Its 5 years of my salary, so it seems like a lot to me. I don't own a cabin or a beach house of any kind and would not buy one even if I had the money.
Anonymous
Anonymous wrote:
Anonymous wrote:
Anonymous wrote:
Anonymous wrote:SM here. Difference is I work, but DH had two kids that I raised and we had a kid. 1/3 of half goes to each kid and half goes to my bio kid. I’ve been upfront with DH that is what I’ll do if he dies before me. I’m not penalizing my kid for having me as a mom.


This is what I am doing.


Gross


I don't actually understand what this arrangement is. So father's assets go directly to all children when he dies, and none to the stepmother? And the children get unequal portions? That wouldn't make sense.

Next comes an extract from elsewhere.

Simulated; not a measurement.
{"formula": "MgIrPdGa", "space_group": "F-43m", "property": "orbital make-up of the electronic states", "method": {"name": "r²SCAN, with Löwdin's projections of the states", "program": "our DFT code", "known_error": "In our tests on 61 crystals, our DFT code and VASP agreed within 0.05 eV on a centre and 1 point on a share nine times in ten, but another choice of orbitals often changes a share by 10 to 60% of itself, and typically moves a centre by 0.1 eV, or by 0.3 for an early metal's d and 0.7 for a metal's p."}, "notes": ["Our DFT code projects the states on free atoms' orbitals, made orthogonal by Löwdin's method, and our own script averages over energy, so counts and shares are approximate.", "A shell's centre is the mean energy of the middle 80% of its filled states, over all its element's atoms, and its marks are the means around their 10% and 90% points. Its count includes its share of the bonds, so a formally empty shell has one too.", "Energies are from the Fermi level, and states are counted down to −12 eV, or −17 for Ga 4s and Ga 4p. A shell may have gaps between its marks, so its centre is a mean and needn't be a level. Weight in a distant band can pull a mark far out, and the centre too.", "Densities of states are of both spins, and are converged to about 5%, except beside narrow peaks and in dips. Those at the Fermi level are averaged over about 0.1 eV, so beside a steep edge they take in its tail.", "The rest of the states lies in shells that aren't named, such as most elements' outer s, or in no orbital, as between the atoms. Most metals' empty p shells aren't projected on, so their neighbours' counts and shares take in part of that weight.", "These states are calculated without spin–orbit coupling, which would split Ir 5d."], "caution": "The crystal's structure or ground state is in some doubt; see the notes after the results.", "structure": {"cell": {"a": 6.131}, "sites": [["Mg", "4a", 0, 0, 0], ["Ir", "4c", 0.25, 0.25, 0.25], ["Pd", "4d", 0.75, 0.75, 0.75], ["Ga", "4b", 0.5, 0.5, 0.5]], "relaxed_in": "r²SCAN", "starting_structure": "a calculated one from the Alexandria database"}, "values": {"filled_shells": {"Ir 5d": {"electrons_per_atom": 8.4, "centre_eV": -2.79, "lower_mark_eV": -5.0, "upper_mark_eV": -1.4}, "Pd 4d": {"electrons_per_atom": 9.4, "centre_eV": -3.8, "lower_mark_eV": -5.4, "upper_mark_eV": -2.1}, "Ga 4s": {"electrons_per_atom": 1.2, "centre_eV": -7.7, "lower_mark_eV": -9.4, "upper_mark_eV": -2.8}, "Ga 4p": {"electrons_per_atom": 2.5, "centre_eV": -4.28, "lower_mark_eV": -6.7, "upper_mark_eV": -1.3}}, "states_at_the_fermi_level_per_eV_per_atom": 0.36, "mean_states_per_eV_per_atom_in_ranges_from_the_fermi_level": {"−1.5 to 0 eV": 0.3, "−0.3 to 0 eV": 0.31, "0 to 0.3 eV": 0.39, "0 to 1.5 eV": 0.36}, "shares_at_the_fermi_level_percent": {"Ir 5d": 34, "Pd 4d": 23, "Ga 4p": 20, "Ga 4s": 3, "the rest": 19}, "states_at_the_fermi_level_per_eV_per_atom_of_its_element": {"Ir 5d": 0.49, "Pd 4d": 0.33, "Ga 4s": 0.043, "Ga 4p": 0.29}}, "ground_state": {"method": "r²SCAN", "program": "our DFT code", "energy_above_hull_meV_per_atom": 28, "magnetic_order": "none"}, "notes_on_the_results": {"notes": ["Within 1.5 eV of the Fermi level the density of states, per eV and atom and averaged over about 0.1 eV, is highest (0.57) at the lower end of that range. Within 1.5 eV of the Fermi level it is lowest (0.15) at −0.50 eV.", "The remaining notes are on the crystal's structure and ground state.", "Another structure of this formula, one from Alexandria in space group Pmmm, lies 28 meV per atom below the crystal."]}, "run_times": {"this_property": ["Our DFT code, r²SCAN single point with density of states (4 atoms, 10×10×10 k-mesh, 19×19×19 k-mesh for the density of states): 18 s on 4 vCPUs (AMD EPYC)."]}}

What DOES seem more fair is that 50% would go directly to the 2 bio-children (split between them), and 50% to the stepmother. Stepmother can then decide what their joint kid gets, and presumably, joint kid will be her sole heir. Alternatively it could go in thirds, with 2/3 going to bio-kids and 1/3 going to stepmother. However, I do think it's fair for the surviving spouse to get 50%.


Surviving spouse should get all in this situation and then it be divided equally upon death. Why should his wife not inherit it just because he had a previous child? This was a long term marriage with kids. She stayed home to raise their kids. Equally shared assets.